In the floppy disk drive excerpt, at what speeds does the drive motor spin the diskette?

Excerpt:
+++
In this article, you will learn more about what is inside a floppy 
disk drive and how it works. You will also find out some cool facts 
about FDDs. 
The 5.25-inch disks were dubbed "floppy" because the diskette 
packaging was a very flexible plastic envelope, unlike the rigid case 
used to hold today's 3.5-inch diskettes. 
By the mid-1980s, the improved designs of the read/write heads, along 
with improvements in the magnetic recording media, led to the less-
flexible, 3.5-inch, 1.44-megabyte (MB) capacity FDD in use today. For 
a few years, computers had both FDD sizes (3.5-inch and 5.25-inch). 
Parts of a Floppy Disk Drive 
Floppy Disk Drive Terminology
Floppy disk - Also called diskette. The common size is 3.5 inches. 
Floppy disk drive - The electromechanical device that reads and writes 
floppy disks. 
Track - Concentric ring of data on a side of a disk. 
Sector - A subset of a track, similar to wedge or a slice of pie. 
The Disk
A floppy disk is a lot like a cassette tape: 
Both use a thin plastic base material coated with iron oxide. This 
oxide is a ferromagnetic material, meaning that if you expose it to a 
magnetic field it is permanently magnetized by the field. 
Both can record information instantly. 
Both can be erased and reused many times. 
Both are very inexpensive and easy to use. 
If you have ever used an audio cassette, you know that it has one big 
disadvantage -- it is a sequential device. The tape has a beginning 
and an end, and to move the tape to another song later in the sequence 
of songs on the tape you have to use the fast forward and rewind 
buttons to find the start of the song, since the tape heads are 
stationary. For a long audio cassette tape it can take a minute or two 
to rewind the whole tape, making it hard to find a song in the middle 
of the tape. A floppy disk, like a cassette tape, is made from a thin 
piece of plastic coated with a magnetic material on both sides. 
However, it is shaped like a disk rather than a long thin ribbon. The 
tracks are arranged in concentric rings so that the software can jump 
from "file 1" to "file 19" without having to fast forward through 
files 2-18. The diskette spins like a record and the heads move to the 
correct track, providing what is known as direct access storage. 
Drive Motor: A very small spindle motor engages the metal hub at the 
center of the diskette, spinning it at either 300 or 360 rotations per 
minute (RPM). 
Stepper Motor: This motor makes a precise number of stepped 
revolutions to move the read/write head assembly to the proper track 
position. The read/write head assembly is fastened to the stepper 
motor shaft. 
Mechanical Frame: A system of levers that opens the little protective 
window on the diskette to allow the read/write heads to touch the dual-
sided diskette media. An external button allows the diskette to be 
ejected, at which point the spring-loaded protective window on the 
diskette closes. 
Circuit Board: Contains all of the electronics to handle the data read 
from or written to the diskette. It also controls the stepper-motor 
control circuits used to move the read/write heads to each track, as 
well as the movement of the read/write heads toward the diskette 
surface. 
The read/write heads do not touch the diskette media when the heads 
are traveling between tracks. Electronic optics check for the presence 
of an opening in the lower corner of a 3.5-inch diskette (or a notch 
in the side of a 5.25-inch diskette) to see if the user wants to 
prevent data from being written on it.
+++
The data:
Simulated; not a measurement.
{"formula": "KAgSe", "space_group": "P4/nmm", "property": "Seebeck coefficient against doping and temperature", "of": {"carriers": "holes"}, "method": {"name": "Boltzmann equation at a constant relaxation time, on HSE06's bands with spin–orbit coupling, as our own script fitted them to its levels and r²SCAN's", "program": "The DFT code and BoltzTraP2 26.3.1", "known_error": "In our tests on 16 doped crystals with gaps under 1 eV in r²SCAN, it missed 66 measured coefficients by 20 μV/K in the median, and nine in ten by under 70."}, "notes": ["BoltzTraP2 interpolated the bands from 163 k-points that symmetry leaves distinct, and misses further points near the edges by about 1 meV.", "Each mass is that of one parabolic band with as many holes and the same conductivity or Seebeck coefficient.", "While one sign of carrier conducts, the coefficient depends on how the relaxation time changes with energy, and not on its length. The second set of values has scattering in proportion to the density of states, which in doped crystals missed measurements by more, nearly always falling short, and sometimes had the wrong sign.", "Doping only moves the Fermi level in the static crystal's bands, which is crude at 10²¹ per cm³. Phonon drag and polarons are left out, and whether the crystal can be so doped or so heated isn't calculated.", "The remaining notes are on the crystal's structure and ground state.", "A real form can lie above another if it is made at high pressure or temperature. DFT can also misrank two forms, as r²SCAN puts rutile above anatase, and hcp Co above bcc.", "r²SCAN+rVV10 puts Cu's and Ag's filled d levels too high, so such a compound's gap is typically 0.6 to 1.1 eV too narrow, and can close."], "caution": "Some of these results are doubtful; see the notes after them.", "structure": {"origin_choice": 2, "cell": {"a": 4.463, "c": 7.643}, "sites": [["K", "2c", 0.25, 0.25, 0.34], ["Ag", "2a", 0.75, 0.25, 0], ["Se", "2c", 0.25, 0.25, 0.7808]], "relaxed_in": "r²SCAN+rVV10", "starting_structure": "a measured one from the Crystallography Open Database"}, "values": {"net_doping_per_cm3": [1e+18, 1e+19, 1e+20, 1e+21], "seebeck_coefficient_microvolt_per_K": {"300 K": [533, 336, 152, 61], "600 K": [635, 438, 248, 104], "900 K": [697, 500, 306, 135]}, "seebeck_coefficient_with_scattering_by_density_of_states_microvolt_per_K": {"300 K": [484, 288, 112, 34], "600 K": [576, 378, 188, 65], "900 K": [615, 437, 244, 91]}, "seebeck_coefficient_by_axis_microvolt_per_K": {"a": {"300 K": [533, 336, 152, 61], "600 K": [635, 438, 248, 104], "900 K": [697, 500, 306, 135]}, "c": {"300 K": [451, 255, 92, 49], "600 K": [607, 412, 244, 180], "900 K": [575, 576, 397, 270]}}, "conductivity_over_relaxation_time_1e18_per_ohm_m_s": {"300 K": [0.033, 0.33, 3.0, 23], "600 K": [0.027, 0.27, 2.6, 23], "900 K": [0.025, 0.25, 2.4, 22]}, "conductivity_over_relaxation_time_by_axis_1e18_per_ohm_m_s": {"a": {"300 K": [0.05, 0.49, 4.5, 35], "600 K": [0.041, 0.41, 3.9, 34], "900 K": [0.037, 0.37, 3.6, 33]}, "c": {"300 K": [0.00024, 0.0022, 0.012, 0.078], "600 K": [0.00012, 0.0012, 0.01, 0.097], "900 K": [0.00013, 0.0012, 0.012, 0.15]}}, "undoped_seebeck_coefficient_microvolt_per_K": {"900 K": -492}, "undoped_seebeck_coefficient_with_scattering_by_density_of_states_microvolt_per_K": {"900 K": -750}, "undoped_seebeck_coefficient_by_axis_microvolt_per_K": {"a": {"900 K": -368}, "c": {"900 K": -829}}, "undoped_conductivity_over_relaxation_time_1e18_per_ohm_m_s": {"900 K": 0.0015}, "undoped_conductivity_over_relaxation_time_by_axis_1e18_per_ohm_m_s": {"a": {"900 K": 0.0017}, "c": {"900 K": 0.0012}}, "undoped_carriers_of_each_sign_per_cm3": {"900 K": 1.1e+16}, "fermi_level_below_the_valence_band_top_eV": {"300 K": [-0.1, -0.04, 0.04, 0.21], "600 K": [-0.26, -0.14, -0.01, 0.19], "900 K": [-0.44, -0.26, -0.07, 0.17]}, "conductivity_mass_in_electron_masses": {"300 K": [0.84, 0.85, 0.94, 1.2], "600 K": [1.0, 1.0, 1.1, 1.2], "900 K": [1.1, 1.1, 1.2, 1.3]}, "seebeck_mass_in_electron_masses": {"300 K": [1.4, 1.4, 1.3, 2.1], "600 K": [1.5, 1.5, 1.5, 1.9], "900 K": [1.6, 1.6, 1.7, 1.8]}, "highest_power_factor_over_relaxation_time_1e10_W_per_m_K2_s": {"300 K": 8.7, "600 K": 25, "900 K": 41}, "doping_at_that_power_factor_per_cm3": {"300 K": 1e+21, "600 K": 9e+20, "900 K": 9e+20}, "seebeck_coefficient_at_that_power_factor_microvolt_per_K": {"300 K": 61, "600 K": 110, "900 K": 145}, "with_a_coefficient_of_at_least_100_microvolt_per_K": {"highest_power_factor_over_relaxation_time_1e10_W_per_m_K2_s": {"300 K": 6.9}, "doping_at_that_power_factor_per_cm3": {"300 K": 1e+20}, "seebeck_coefficient_at_that_power_factor_microvolt_per_K": {"300 K": 155}}, "gap_of_these_bands_eV": 1.34}, "ground_state": {"method": "r²SCAN+rVV10", "program": "dft", "energy_above_hull_meV_per_atom": 8, "magnetic_order": "none"}, "notes_on_the_results": {"notes": ["The bands are r²SCAN's, corrected by a fit to HSE06's own levels at 46 k-points. Near the edges the fit misses a point that is left out of it by about 1 meV, on average.", "The bands have a gap of 1.34 eV, against a gap of 0.90 eV in r²SCAN with spin–orbit coupling.", "Within 0.3 eV of their top, the valence bands have maxima at Γ (one valley) and at Γ (one valley, 0.16 eV lower).", "At 900 K and light doping, the undoped crystal's own electrons and holes shrink the second set's values, which then hang on the gap.", "The undoped values hang on the gap, and the coefficient above all on the assumption that electrons and holes have the same relaxation time. At 900 K they hold only for a perfect crystal, since a real one's defects can outnumber so few carriers. At 300 and 600 K the gap is too wide for the sums to give them.", "The values without an axis are for grains of all orientations side by side. It can conduct under 5% as well along c as it does at best, so the coefficient there is of little use, and a few carriers of the other sign can set it.", "The highest power factor is sought among the dopings of 10¹⁷ to 10²¹ per cm³ that give the coefficient the carriers' own sign, and leave the Fermi level within 0.5 eV of the gap. At 300 K it is still rising at one of those limits. At 300 K its coefficient is under 100 μV/K in size, so the carriers' own conduction of heat would leave a poor thermoelectric.", "The remaining notes are on the crystal's structure and ground state.", "The crystal lies 8 meV per atom above another structure of this formula, one built by analogy with a form of KCuSe, in space group P6_3/mmc."]}, "run_times": {"this_property": ["r²SCAN single point, 2 runs (6 atoms): 6 s (75 k-points) and 10 s (294 k-points) on 4 vCPUs (AMD EPYC).", "r²SCAN single point with band energies, 4 runs (6 atoms, 150 k-points): from 8 s (bands at 4 k-points) to 16 s (bands at 97 k-points) on 4 vCPUs (AMD EPYC), summing to 41 s.", "r²SCAN+SOC single point with band energies, 3 runs (6 atoms, 128 k-points): from 8 s (bands at 40 k-points) to 22 s (bands at 61 k-points) on 16 vCPUs, summing to 46 s.", "r²SCAN+SOC single point with band energies, 3 runs (6 atoms, 128 k-points): from 10 s (bands at 3 k-points) to 26 s (bands at 10 k-points) on 4 vCPUs (Intel Xeon), summing to 56 s.", "Gaussian-process model of a hybrid's correction to the bands, 3 runs: 2 s each on 4 vCPUs (AMD EPYC), summing to 6 s.", "HSE06+SOC single point with band energies, 2 runs (6 atoms, 32 k-points, light settings): 47 s (bands at 16 k-points) and 50 s (bands at 20 k-points) on 16 vCPUs.", "BoltzTraP2, band interpolation and Boltzmann transport (6 atoms, 5 bands, 163 irreducible k-points): 7 s on 4 vCPUs (AMD EPYC).", "BoltzTraP2, band interpolation and search for valleys (6 atoms, 5 bands, 163 irreducible k-points): 4 s on 4 vCPUs (AMD EPYC).", "Together these used 47 vCPU-minutes."]}}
+++
Expected output: It spins the diskette at either 300 or 360 rotations per minute (RPM).